| THE PROBLEM |
Decide whether each statement below agrees with the announcement that follows. Answer yes or no for each, and quote the words of the announcement that settle it.
1. The new location is in Western Canada.
2. Sixteen contestants are taking part.
3. The new location has a hot tub.

PUT ON SOME CLEAN UNDIES,

CUZ THINGS ARE ABOUT

TO GET WILD.

YEEEAAH!

14 SPANKIN' FRESH CONTESTANTS

AND A TOTALLY

BRAND NEW LOCATION:

A CREE ISLAND

IN WESTERN CANADA!

AS YOU MIGHT RECALL,



DURING OUR HEROES VS. VILLAINS

FINALE,

SOMEONE - AND I PREFER

TO REMAIN NAMELESS -

ACCIDENTALLY DESTROYED

OUR OLD ISLAND.

SO THIS... IS WHERE WE LANDED.

NO SHACKS, NO SHOWERS,

NO HOTELS, NO HOT TUB!

| SOURCE INFORMATION |
| formula | symmetry | system | method | remark | volume [Å³ per atom] | experiment |
|---|---|---|---|---|---|---|
| Bi4As2Se3 | P-3m1 | uniaxial strain ε = -2% along [1-100] | rVV10 | - | 29.0 | - |
| TiWMoSi6 | Fmm2 | - | PET-MAD-S 1.6 (machine-learned potential) | - | 13.4 | - |
| CuInW2O8 | C2/c | - | SevenNet-0+D3(BJ) (machine-learned potential) | - | 11.9 | volume = 11.68 Å³/atom (diffraction) |
| Hf2TaC2N | I4mm | - | PET-OMAD-S (machine-learned potential) | - | 11.5 | - |
| Pd2Si | P4/nmm | - | MS1 | - | 14.4 | Pd2Si (P-62m): volume = 13.94 Å³/atom (diffraction) |
| Na2YAgI5Br | P1 | - | DFT-PBEsol | - | 36.6 | - |
| Mn3GaN | Pm-3m | - | DFT-HSE06 | - | 14.5 | volume = 11.85 Å³/atom (diffraction) |
| ordered Ga0.25Al0.75P0.75As0.25 | Pmm2 | - | DFT-r2SCAN | - | 21.0 | - |
| SnCSi | Imm2 | - | DFT-r2SCAN | - | 17.1 | - |
| FeCoB | Ima2 | - | DFT-r2SCAN | - | 8.8 | - |
| Ti2Cu4Ni2B | I4/mmm | - | DFT-HSE06 | - | 12.1 | - |
| η-AuSn4 | Ccce | +0.8% uniaxial strain along [001] | r²SCAN+SOC | - | 25.5 | unstrained AuSn4 (Aea2): volume = 24.84 Å³/atom (diffraction) |
| MgCuZn | I4mm | - | PET-OMAD-S (machine-learned potential) | - | 14.6 | - |
| Rh2Ir | Immm | - | PET-OMAD-S (machine-learned potential) | - | 13.7 | - |
| Cd4MgTe5 | R3m | - | PET-MAD-S 1.6+D3(BJ) (machine-learned potential) | - | 34.2 | - |
| HfTi3Ru2Pt2Sb4 | C2 | - | DFT-r2SCAN | - | 19.8 | - |
| KAsS2 | P-3m1 | - | HISS | - | 22.7 | - |
| AlSn3Cu2 | Fmm2 | uniaxial strain ε = -2.4% along [010] | DFT-PBEsol | - | 18.7 | - |
| HfPt4Se9Te | P3m1 | - | r²SCAN+rVV10+SOC | - | 22.5 | - |
| CuBi2CrO6 | C2/m | - | PET-OMat-S (machine-learned potential) | doubtful: it relaxed to a cell whose proportions differ from the given one's by over 8% | 12.9 | - |
| Ti6SeO5 | P-62m | -2% biaxial strain in the (10-10) plane | DFT-PBEsol | - | 10.4 | - |
| LaPO4 | I41/a | - | rMS-RPBEl | - | 12.7 | LaPO4 (P21/c): volume = 12.74 Å³/atom (diffraction) |
| TlCdInI6 | P312 | - | optB88-vdW | - | 41.9 | - |
| CaMn2P2 | P21/m | - | DFT-r2SCAN | doubtful | 17.9 | - |
| ordered NbVGe0.5Si0.5 | P4mm | - | MACE-MPA-0 (machine-learned potential) | - | 15.0 | - |
| Ti3NbC4 | R-3m | - | optB88-vdW | - | 10.5 | - |
| AgCdAsO4 | I-4 | - | DFT-r2SCAN | - | 16.6 | - |
| AuRhIn2 | P4/mmm | - | r²SCAN+rVV10+SOC | - | 17.7 | - |
| Ga4PN2Sb | P-4m2 | - | DFT-HSE06 | - | 17.1 | - |
| InSb3STeSe4 | Cm | - | PET-OMAD-S+D3(BJ) (machine-learned potential) | - | 24.9 | - |
| PbCd3Se2Te2 | Cm | - | DFT (LDA) | - | 25.4 | - |
| K2ZnGeCl6 | R3 | - | r²SCAN+SOC | - | 31.8 | - |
{"compound": "Al2Te5", "space_group": "C2/c, no. 15", "method": "rVV10", "density [g/cm³]": 4.905, "mean distance to the nearest neighbour [Å]": 2.708, "lattice constant a [Å]": 16.21, "lattice constant b [Å]": 4.243, "lattice constant c [Å]": 41.51, "β of the conventional cell [°]": 100.2}
{"compound": "Mg2LuTaO6", "space_group": "R3", "method": "MACE-MPA-0 (machine-learned potential)", "remark": "without LO-TO splitting", "top optical phonon [cm⁻¹]": 745}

{"compound": "KZn2BO3Cl2", "space_group": "R32, no. 155", "system": "hydrogen interstitial (H_i)", "method": "r2SCAN with HSE06 band edges", "(-1/+1) thermodynamic transition level above the valence band edge [eV]": 3.70, "(-1/+1) thermodynamic transition level below the conduction band edge [eV]": 1.89}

First-principles data

Compound  Space group  Theory  Result
Ba4TeSe3  Pmmm, No. 47  r2SCAN+rVV10  average vibrational frequency of the barium atoms 85 cm^-1; average vibrational frequency of the tellurium atoms 92 cm^-1; average vibrational frequency of the selenium atoms 104 cm^-1
divanadium pentoxide  Cc, No. 9  r2SCAN meta-GGA  average vibrational frequency of the vanadium atoms 373 cm^-1; average vibrational frequency of the oxygen atoms 429 cm^-1
CsDyCdTe3  Cmcm, No. 63  r2SCAN+rVV10  average vibrational frequency of the cesium atoms 53 cm^-1; average vibrational frequency of the dysprosium atoms 87 cm^-1; average vibrational frequency of the cadmium atoms 100 cm^-1; average vibrational frequency of the tellurium atoms 98 cm^-1
trisodium hexachlororhodate  P-31c, No. 163  r2SCAN meta-GGA  average vibrational frequency of the sodium atoms 152 cm^-1; average vibrational frequency of the rhodium atoms 198 cm^-1; average vibrational frequency of the chlorine atoms 178 cm^-1
Bi2Ge3Se6  R3m  r2SCAN+rVV10  average vibrational frequency of the bismuth atoms 74 cm^-1; average vibrational frequency of the germanium atoms 123 cm^-1; average vibrational frequency of the selenium atoms 120 cm^-1
Cu2HgSnTe3Se  Cm, No. 8  r2SCAN+rVV10  average vibrational frequency of the copper atoms 122 cm^-1; average vibrational frequency of the mercury atoms 60 cm^-1; average vibrational frequency of the tin atoms 129 cm^-1; average vibrational frequency of the tellurium atoms 114 cm^-1; average vibrational frequency of the selenium atoms 147 cm^-1
CuNiFeF6  P42nm, No. 102  r2SCAN+U  centroid of the phonon DOS 262 cm^-1; Debye characteristic temperature from the first moment of the phonon spectrum 502 K; max. phononic bandgap width 0 cm^-1; zero-point energy 48.6 meV atom⁻¹; constant-volume specific heat (Cv, 298 K) 0.662 kJ/(kg K)
La2MgPdO6  R-3, No. 148  r2SCAN meta-GGA  average vibrational frequency of the lanthanum atoms 125 cm^-1; average vibrational frequency of the magnesium atoms 354 cm^-1; average vibrational frequency of the palladium atoms 277 cm^-1; average vibrational frequency of the oxygen atoms 399 cm^-1
barium disulfide  I4/mcm, No. 140  r2SCAN+rVV10  average vibrational frequency of the barium atoms 89 cm^-1; average vibrational frequency of the sulfur atoms 208 cm^-1
SrCuO2(O2)  P-1  r2SCAN meta-GGA  average vibrational frequency of the strontium atoms 132 cm^-1; average vibrational frequency of the copper atoms 269 cm^-1; average vibrational frequency of the oxygen atoms 423 cm^-1
niobium triselenide  P21/m, No. 11  r2SCAN+rVV10  average vibrational frequency of the niobium atoms 196 cm^-1; average vibrational frequency of the selenium atoms 161 cm^-1
L12 FePt3  Pm-3m  r2SCAN meta-GGA  average vibrational frequency of the iron atoms 173 cm^-1; average vibrational frequency of the platinum atoms 122 cm^-1
orthorhombic calcium metagermanate perovskite  -  r2SCAN meta-GGA  average vibrational frequency of the calcium atoms 228 cm^-1; average vibrational frequency of the germanium atoms 277 cm^-1; average vibrational frequency of the oxygen atoms 445 cm^-1
α-mercury(II) sulfide  -  r2SCAN+rVV10  average vibrational frequency of the mercury atoms 70 cm^-1; average vibrational frequency of the sulfur atoms 238 cm^-1
SiSeS  P21/c, No. 14  r2SCAN+rVV10  average vibrational frequency of the silicon atoms 381 cm^-1; average vibrational frequency of the selenium atoms 147 cm^-1; average vibrational frequency of the sulfur atoms 259 cm^-1
SrGa3(BO3)4  R32, No. 155  r2SCAN meta-GGA  centroid of the phonon DOS 507 cm^-1; Debye characteristic temperature from the first moment of the phonon spectrum 973 K; max. phononic bandgap width 159 cm^-1; zero-point energy 94.4 meV atom⁻¹; constant-volume specific heat (Cv, 298 K) 0.606 kJ/(kg K)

A Hf atom (in C8H20HfN2; bonded to 2 N, and to 4 O of the surface) of the adsorbed product of the step O-H* + O-Hf(NEt2)3* → (O)2Hf(NEt2)2* + HNEt2 (earlier: Hf(NEt2)4 binds at O-H and loses NEt2 as HNEt2) on hydroxylated monoclinic HfO2(-111), with 2.3 terminal OH and 2.3 bridging OH per nm² (coverage 0.76 per nm²) was studied in HSE06 ΔSCF on r2SCAN+rVV10 geometries (remark: its lab check passed, but had no case like this; the product may have lower forms; less sure for a transition metal in a compound), where its core-level Hf 4f7/2 binding-energy shift (relative to the substrate's own line) equals -1.00 eV.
{"compound": "NiRh2Sb3", "space_group": "P63/mmc", "method": "r2SCAN+rVV10", "energy of formation [eV/atom]": -0.2}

| REPLY TO THE TASK |
1. Yes: "IN WESTERN CANADA!"
2. No: "14 SPANKIN' FRESH CONTESTANTS"
3. No: "NO HOT TUB!"